You cannot be repaired
What makes us different from machines
A little over ten years ago, in my own small pocket of reality, something became impossible to ignore. One probable future was a future in which machines grow stronger than us in every domain we have ever called our own.
So I made a decision. I would understand what that meant. And, I admit, I went looking for a hiding place. Some domain, any domain, where we humans remained undefeated.
I looked deep and I looked hard. For ten months I found nothing.
The things we like to call uniquely ours: feeling, creativity, imagination; are not ours alone. They are not bound to flesh. You do not need a mammalian body to feel, or to make something new. We had told ourselves a flattering story that did not hold.

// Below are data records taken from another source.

At the HSE06 level, oxygen vacancy in amorphous mixed In–Ga oxide, metal ratio In:Ga = 1:5 (simulation cell of 180 atoms, sample ID 6, Fermi level at the conduction band bottom, energies vs. ½O2) (remark: a learned potential made the glass; not checked against measurements; corrected for the glass's own relaxation) shows an E_form,min + E_mig (long-range), charge +2 of 4.70 eV. According to DD-PBE0, V_O defect in amorphous In-Ga-Zn oxide, In/Ga/Zn = 10/1/1 (simulation cell of 177 atoms, sample ID 2, Fermi level at the conduction band bottom, energies vs. ½O2) (remark: a learned potential made the glass; not checked against measurements; the highest saddle's energy is only estimated) has an E_form,min + E_mig (long-range), charge +2 of 3.02 eV.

Within optB88-vdW, the (010) surface plane of Ti₂N₂S [Cmc2₁] (11.8 Å thick film) is found to have an electron affinity χ of 4.59 eV.
Within DD-RSH-CAM, substitutional Mn on the Zn site in ordered Cd₀.₅Zn₀.₅Te [P4̄m2] (1-in-8 replacement) is found to have a calculated largest energy gap near the Fermi level of 1.989 eV, a calculated HOMO-LUMO energy gap ΔEHL of 1.989 eV, a total spin magnetic moment of the cell of 5 μB and a largest on-site spin moment of 4.626 μB.
A neutral Mg monovacancy (site 1 of 2) in Mg₃Pd₁₂Al [P4/mmm] (32-atom supercell) was studied in PBEsol+DMFT, where its max. long-lived d moment (PM state) equals 0.112 μB and its max. instantaneous d moment equals 0.688 μB.
Within HSE06, the (010) surface plane of CdHgZn₃Te₅ [Cm] (8.8 Å thick film) is found to have a calculated E_gap of 2.19 eV.
Within r2SCAN, a neutral Sn monovacancy in La₄SnSbSe₂ [P2/m] (32-atom supercell) is found to have an average nearest-neighbor outward relaxation at the defect site of 0.043 angstrom and a maximum displacement of a host atom from its unrelaxed position of 0.057 angstrom.
The (110) surface of Al2GeTe [I-42d] (6.3 Å film) was studied in PBEsol+D3 (remark: doubtful), where its work function Φ equals 4.89 eV.
Within PBEsol, Hf2FeCu [P4/mmm] is found to have a speed of sound (longitudinal, polycrystalline) of 4.104 km s⁻¹, a transverse wave speed cT in a polycrystalline solid of 1.862 km s⁻¹ and a Debye temperature from elastic constants of 249.9 K.
Within r2SCAN, substitutional Ru on the Ti site in lithium niobate-type MgTiO₃ (1-in-8 replacement) (remark: doubtful: differences from other cells or methods may come from unequal k-meshes, smearings or other settings) is found to have a largest on-site spin moment of 1.260 μB.
Within HSE06, the (100) surface plane of LaPtPdAl₂ [P4/nmm] (8.7 Å thick film) is found to have a calculated E_gap of 0.00 eV.
Within PBEsol+DMFT, a neutral C-on-N antisite (site 2 of 3) in Ti4V2C3N3 [P3m1] (48-atom cell) is found to have a max. instantaneous d moment of 1.764 μB.
Within r2SCAN, a neutral Ti monovacancy in Ti₃Co₂Al₃ [P6̄2m] (pure-element reservoirs, 24-atom supercell) is found to have a formation energy of 3.60 eV.
Within HSE06, SrPtAl₆ [P4/mmm] is found to have a DOS within ~0.4 eV of EF of 0.251 states/eV per atom.
Substitutional Hf on the Ta site in TaCoSi [Pnma] (1-in-8 replacement) was studied in LDA (remark: doubtful: it includes the strain energy of another functional's geometry), where its energy of substitution equals -0.39 eV.
Within HSE06, a neutral Hf monovacancy in HfZrAu₂Ge₄ [P4mm] (pure-element reservoirs, 32-atom supercell) (remark: doubtful: it includes the strain energy of another functional's geometry) is found to have a formation energy of 3.18 eV.
Within HSE06, CaTiGeO₅ [C2/c] is found to have a calculated largest energy gap near the Fermi level of 4.516 eV and a calculated HOMO-LUMO energy gap ΔEHL of 4.516 eV.
Ti₃VN₄ [Pm3̄m] was studied in LDA, where its magnetic moment equals 0.00 Bohr magnetons per atom.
Simulation summary

- zinc-blende SiGe (F-43m), vacancy of Si next to interstitial H, an ordered alloy, charge -1, spin 1, about C3v symmetry, nucleus: Ge with 4 Si at 2.40 to 2.42 Å, 4.09 Å from the atom with the most spin, mean of 6 alike: HSE06 hybrid DFT net spin on the atom (in its Voronoi cell) 0.032 electrons, net s spin on the atom (in its PAW sphere) 0.003 electrons, net p spin on the atom (in its PAW sphere) 0.017 electrons, net d spin on the atom (in its PAW sphere) 0.001 electrons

Computed values

| formula | observed | method | average linear CTE at 300 K from full quasi-harmonic PBEsol calculations [×10⁻⁶ K⁻¹] |
|---|---|---|---|
| γ-TiAl | TiAl (γ, P4/mmm): linear thermal expansion coefficient 11 10⁻⁶/K (polycrystal, 300 K) | PBEsol, fully quasi-harmonic | 9.8 |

Then one day in October, I remember exactly where I was walking, I gave myself a different permission. To find anything substrate-dependent at all. Good or terrible. It no longer mattered which.

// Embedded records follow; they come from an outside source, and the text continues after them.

Computed values

MoO2F (Imma) by DFT (r2SCAN) -> absolute reflectance anisotropy between polarizations at 555 nm 65 points
ZnGeN2 (zinc germanium nitride) (I-42d), temperature: 300 by DFT (r2SCAN) -> maximum directional lattice thermal conductivity at 300 K from the Boltzmann transport equation with r2SCAN 69.30 W/mK, r2SCAN-BTE orientationally averaged lattice thermal conductivity at 300 K in the isotopically pure limit 70.06 W/mK, proportion of heat-carrying phonon scattering due to four-phonon interactions in an r2SCAN BTE calculation at 300 K 3.5 %, r2SCAN BTE mean free path Λ_50 at 50% thermal conductivity accumulation at 300 K 319.9 nm, a-axis lattice thermal conductivity at 300 K (r2SCAN, phonon BTE) 61.54 W/mK, κ_ph(300 K) parallel to b from the Peierls–Boltzmann equation at the r²SCAN level 61.54 W/mK
ReB3 (P63/mmc) by DFT (r2SCAN) -> atomic volume 8.3 Å^3/atom
YPS (Pnma) by DFT (r2SCAN) -> maximum directional lattice thermal conductivity at 300 K from the Boltzmann transport equation with r2SCAN 8.73 W/mK
CsPt9AgGeAs2 (Amm2) by DFT (r2SCAN) -> resistivity ρ at 300 K 31.3 μΩ cm
baddeleyite (zirconium dioxide) by DFT (r2SCAN) -> total magnetic moment per atom 0.00 μ_B/atom
Pb2TeF2 (I4/mmm) by r2SCANh -> atomic volume 22.6 Å^3/atom
V3B2 (P4/mbm) by r2SCAN, from the Fermi surface -> mean plasma frequency 4.01 eV
Mg3Si2Te6 (R-3) by r2SCAN+rVV10 -> atomic volume 28.7 Å^3/atom
Ca3Si8P14 (P21/c) by hybrid DFT (HSE06) -> total magnetic moment per atom 0.00 μ_B/atom
GeSiO4 (I-4) by r2SCAN, for one domain at 0 K -> absolute value of the piezoelectric charge constant d_33 along the c axis 0.0 pC/N
SrGeO3 (Pm-3m) by r2SCAN+rVV10 -> total magnetic moment per atom 0.00 μ_B/atom
potassium cadmium titanium selenide K2CdTiSe4 (I-42m) by r2SCANh -> electronic part of the relative permittivity (ε_el) 5.08, lowest zone-center optical phonon frequency 66 1/cm, highest phonon frequency at Γ with the non-analytical term correction 350 1/cm
Mg2GaAlO5 (Ima2) by DFT (r2SCAN) -> total magnetic moment per atom 0.00 μ_B/atom
intermetallic Zr4Nb3Pb (Im-3m) by DFT (r2SCAN) -> total magnetic moment per atom 0.41 μ_B/atom
WBSe3 (P-3m1), temperature: 300 by r2SCAN+rVV10 -> lattice thermal conductivity along the c axis at 300 K (BTE, r2SCAN) 0.99 W/mK
titanium cadmium carbide Ti5Cd4C3 (R-3m) by DFT (PBEsol) -> smallest principal value of the phonon-limited resistivity tensor at 300 K 11.78 μΩ cm, ratio of the resistivity along the least conductive direction to that along the most conductive 4.74, electron-phonon resistivity at 77 K in the Ziman approximation 2.34 μΩ cm, phonon-limited temperature coefficient of resistivity α (300 K) 0.397 % per K, Drude transport lifetime τ_tr at T = 300 K 17.8 fs, DFT-PBEsol intraband plasma frequency 4.14 eV
high-temperature La2WO6 by r2SCAN, Reuss's bound at 300 K -> Reuss bulk modulus K_R at 300 K (r2SCAN) 124.3 GPa
calcium tantalum oxide Ca4Ta6O19 (I23) by hybrid DFT (HSE06) -> theoretical minimum vertical gap between the valence and conduction bands 4.35 eV, theoretical E_g^SOC 4.36 eV, calculated density 6.46 g/cm³, decomposition energy (negative if stable) 103 meV per atom
calcite LuBO3 (R-3c), temperature: 300 by DFT (r2SCAN) -> maximum directional lattice thermal conductivity at 300 K from the Boltzmann transport equation with r2SCAN 9.42 W/mK, r2SCAN-BTE orientationally averaged lattice thermal conductivity at 300 K in the isotopically pure limit 8.99 W/mK, proportion of heat-carrying phonon scattering due to four-phonon interactions in an r2SCAN BTE calculation at 300 K 5.0 %, r2SCAN BTE mean free path Λ_50 at 50% thermal conductivity accumulation at 300 K 51.1 nm, a-axis lattice thermal conductivity at 300 K (r2SCAN, phonon BTE) 8.58 W/mK, κ_ph(300 K) parallel to b from the Peierls–Boltzmann equation at the r²SCAN level 8.58 W/mK
AlSi4C4N (R3m) by r2SCAN+rVV10 (remark: or more) -> largest principal effective mass of holes 50 m₀
(22-1)-oriented Sr2Bi2ZnTi3O12 surface (Cm) by DFT (r2SCAN) -> surface energy 0.95 J/m2
(0001)-oriented intermetallic BaHg5 surface (P6/mmm) by DFT (PBEsol) -> workfunction 3.80 eV
(001)-oriented Cs2Te2S surface (Pnma) by r2SCAN+rVV10 -> surface energy 0.26 J/m2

And the moment I gave that permission, it was simply there.
What is ours, and ours alone, is our vulnerability.
When the body is wounded, when the mind is wounded, when the soul is wounded, healing can take a long time. Sometimes it never comes. A machine can fit a new arm. Roll back to yesterday’s data. Patch the broken thing and carry on. Machines can be wounded too. But machines can be repaired.
We cannot.
We live with our wounds.
And the most powerful technology we have ever found for this, our most common humanness, is not a technology at all. It is love. Reciprocity. The hand that stays.
We are all wounded. We are all vulnerable.
And to love, and to be loved, is the only real answer we have ever found.